The cigar manufacturing industry in the region waned in the late 1920s. Several factors account for this decline, including large-scale machine mass production elsewhere and national advertising campaigns by major companies. In 1924, Rosenau Bros., Inc. a children's clothing manufacturer moved into Miller and Kline's cigar factory and in 1928, the Red Hill Rug Co., Inc. began to manufacture cotton chenille rugs in S.C. Moyer's E. Sixth Street mill. Although the cigar industry vanished from Red Hill, the important landmarks of the cigar age remain frozen in time within the borough's streets capes as do several of the buildings from Red Hill's pre-industrial era.
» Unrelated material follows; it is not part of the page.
Calculations on Ti2ZrSnO8 in I-4 with GGA-PBEsol yield a volume of 10.6 Å³ per atom.
Calculations on MgHg2SnO5 in P3m1 with PBE+D3(BJ) yield a near-Fermi-level density of states (DOS, window half-width ≈ 0.2 eV) of 0.481 states/eV per atom.
With GGA-PBE, we obtain for TiW in Pm-3m (+1% biaxial strain in the (001) plane) (remark: without LO-TO splitting) a top zone-centre optical mode of 239 cm^-1.
Calculations on CuAu-ordered GaAlN2 in P-4m2 (+1.5% [001] uniaxial strain) with revTPSS yield a volume of 11.1 Å³ per atom.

While the architecture of both the pre-industrial and industrial eras of Red Hill is essentially builder-designed and vernacular in style, it is of significance because it marks important regional building styles. The slate shingled house with wood siding beneath the porch is a local Pennsylvania German tradition that is indigenous to this part of Montgomery County. A collection of these survives at the south end of Main Street and on East Sixth Street. The 1890s industrial buildings and workers' housing are also of significance; the brick mill buildings and two-and-one-half-story single and double houses, embellished with ornate millwork on their porches, clearly dominate the streets cape of Red Hill and continue to describe the borough's former lifestyle. Although these modest buildings are also seen in Pennsburg, East Greenville, and Green Lane, Red Hill supports the most highly concentrated and best-preserved collection of them along Main Street and East Sixth Street. Both the slate-shingled houses and brick mills and workers' houses convey the flavor and character of the Upper Perkiomen Valley at the turn of the century.
Red Hill is a nearly perfectly preserved community—unified in scale and material—that describes its transition from a turnpike village to a cigar manufacturing center at the end of the nineteenth century.